Look below for the lines from the one with "At the r²SCAN level, Mo1" to the one with "According to MACE-MPA-0", and copy exactly those lines, both ends included.

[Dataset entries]
--- START ---
Simulation summary

At the PET-MAD-S 1.6 (machine-learned potential) level, Nb6 Ti1 V1 [P4/mmm] shows a G_VRH of 21.54 GPa, an E_VRH of 61.09 GPa, a C11 of 150.8 GPa, a C12 of 119.5 GPa, a C13 of 103.4 GPa and a C33 of 165.0 GPa.
According to r2SCAN+D4, C1 Cs1 [P-62m] has a calculated energy band gap of 3.29 eV.
At the HLE17 level, Be2 Cd1 Hg1 Se4 [I-4] shows a conduction-band effective mass of 0.21 m0.
At the RPA@r2SCAN level, Ga1 Li1 Pd1 Ti1 [F-43m] shows a formation enthalpy of -0.60 eV/atom.
At the CHGNet 0.3.0 (machine-learned potential) level, Heusler ScPd2Sn [Fm-3m] (+1% uniaxial strain along [001]) shows an atomic volume of 18.0 Å³ per atom. As measured, unstrained ScPd2Sn (Fm-3m) has a volume of 17.19 Å³/atom (diffraction).
According to r2SCAN-L, Al4N3P [Cm] has a mh* (harmonic average over directions) of 0.361 m0.
At the HSE06 level, HfZr2TiO8 [P-42m] (remark: doubtful: it includes the strain energy of another functional's geometry) shows a formation enthalpy of -3.55 eV/atom.
At the TM level, As1 B4 N1 P2 [Pmm2] (remark: doubtful: the gap is so narrow that the bands may be inverted) shows a conduction-band effective mass of 0.30 m0.
At the vdW-DF-cx level, Hf1 Se6 Ti1 Zr1 [P312] shows a calculated energy band gap of 0.00 eV.
At the r²SCAN level, Mo1 S3 Se1 Ti1 [Cm] (remark: doubtful: it includes the strain energy of another functional's geometry) shows a formation enthalpy of -1.02 eV/atom.
At the LDA level, Mg5 N2 Sb2 Sr1 [I4/mmm] shows a bulk elastic modulus of 81 GPa.
According to MACE-MPA-0 (machine-learned potential), Mo1 Nb1 Zr1 [I4mm] has a formation enthalpy of -0.04 eV/atom.
At the HSE06+D3(BJ) level, Cl1 Te1 V1 [C2/m] shows a formation enthalpy of -0.84 eV/atom.
According to GGA-PBEsol, C1 N1 Na1 O1 [R3m] has an atomic volume of 14.2 Å³ per atom. In experiments on it, the volume is 13.93 Å³/atom (diffraction).
According to r²SCAN, O3 Sc1 Y1 [R-3] (in the unit cell of ScInO3) has a calculated Eg^dir of 5.275 eV.
At the HSE06 level, ordered Mg0.2Cd0.8Se [R3m] (ε_biax = +2.4% in the (0001) plane) shows a softest optical mode frequency at q = 0 (negative if unstable) of 27.01 cm⁻¹.
According to r²SCAN, Mg2 Pd3 Sb1 [P-3m1] has an intrinsic resistivity at 300 K of 17.4 μΩ-cm.
At the r2SCAN+SOC level, Ga1 Pt1 Zr1 [P6_3/mmc] shows an atomic volume of 17.1 Å³ per atom.
According to GGA-PBEsol, Mg1 N1 Sc1 Zr2 [P4/mmm] has an intrinsic resistivity at 300 K of 22.5 μΩ-cm.
According to optB86b-vdW, Co1 Te1 [P6_3/mmc] has a DOS near EF (about ±0.2 eV) of 0.854 states/eV per atom and an average band velocity magnitude at EF of 3.539 10⁵ m/s.
At the r²SCAN level, Co1 Ir1 Pt1 Ti1 [Pmmm] (remark: without LO-TO splitting) shows a highest optical phonon frequency at Γ of 246 cm⁻¹.
According to HISS, Ge1 Ru1 [Pnma] has a calculated energy band gap of 0.00 eV. Measurements on Ge1 Ru1 (B20 cubic, P213) find a band gap of 0.15 eV (ceramic, electrical resistivity).
At the r²SCAN level, Al1 Ni2 W1 [P6_3/mmc] shows an atomic volume of 12.8 Å³ per atom.
According to r²SCAN, Ba1 Ni2 P2 [I4/mmm] (ε_biax = +1.2% in the (001) plane) has a DOS near EF (about ±0.2 eV) of 0.670 states/eV per atom, a ΔE vs. the undeformed cell of 2.040 meV per atom and an average in-plane normal stress (+ tensile, − compressive) of 1.425 GPa.
According to r²SCAN, Al1 C1 O1 Sc1 [P6_3mc] (+0.8% [1-100] uniaxial strain) has a softest optical mode frequency at q = 0 (negative if unstable) of 127.9 cm⁻¹, an orientation-averaged phonon thermal conductivity at 300 K of 26.29 W/mK, a lattice thermal conductivity perpendicular to the c axis at 300 K of 27.79 W/mK, a κL along the c axis at 300 K of 23.27 W/mK and a direction-averaged lattice contribution to the thermal conductivity at 300 K with every element isotopically pure of 26.30 W/mK.
At the MVS level, Ce1 Na1 Se2 [R-3m] shows a net magnetic moment μ of 0.25 μ_B/atom.
According to vdW-DF2, InAlO2 [P63/mmc] has a formation enthalpy of -2.35 eV/atom.
According to HSE06, Ag1 Al1 Hf1 Pd1 [F-43m] (at a pressure of 20 GPa) (remark: without LO-TO splitting) has a highest optical phonon frequency at Γ of 279 cm⁻¹.
According to GGA-PBEsol, Ga1 In1 S1 Te1 [Pm] has a softest optical mode frequency at q = 0 (negative if unstable) of 38.59 cm⁻¹.
According to GGA-PBEsol, La6Al2CO [Fm-3m] has a bulk elastic modulus of 67 GPa.
At the GGA-PBEsol level, Lu1 S4 Ta1 [C2/c] (remark: without LO-TO splitting) shows a highest optical phonon frequency at Γ of 434 cm⁻¹.
According to HSE06, Mg2 S5 Se1 Sn4 [Pmm2] has a density ρ of 4.585 g/cm³, an average nearest-neighbour interatomic distance of 2.715 Å, a cell length a of 3.946 Å, a b lattice parameter of 5.740 Å, a unit cell dimension c of 12.20 Å and a mean distance between the tin site and the 6 closest atoms of 2.912 Å.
--- END ---
**Exercise answer**
At the r²SCAN level, Mo1 S3 Se1 Ti1 [Cm] (remark: doubtful: it includes the strain energy of another functional's geometry) shows a formation enthalpy of -1.02 eV/atom.
At the LDA level, Mg5 N2 Sb2 Sr1 [I4/mmm] shows a bulk elastic modulus of 81 GPa.
According to MACE-MPA-0 (machine-learned potential), Mo1 Nb1 Zr1 [I4mm] has a formation enthalpy of -0.04 eV/atom.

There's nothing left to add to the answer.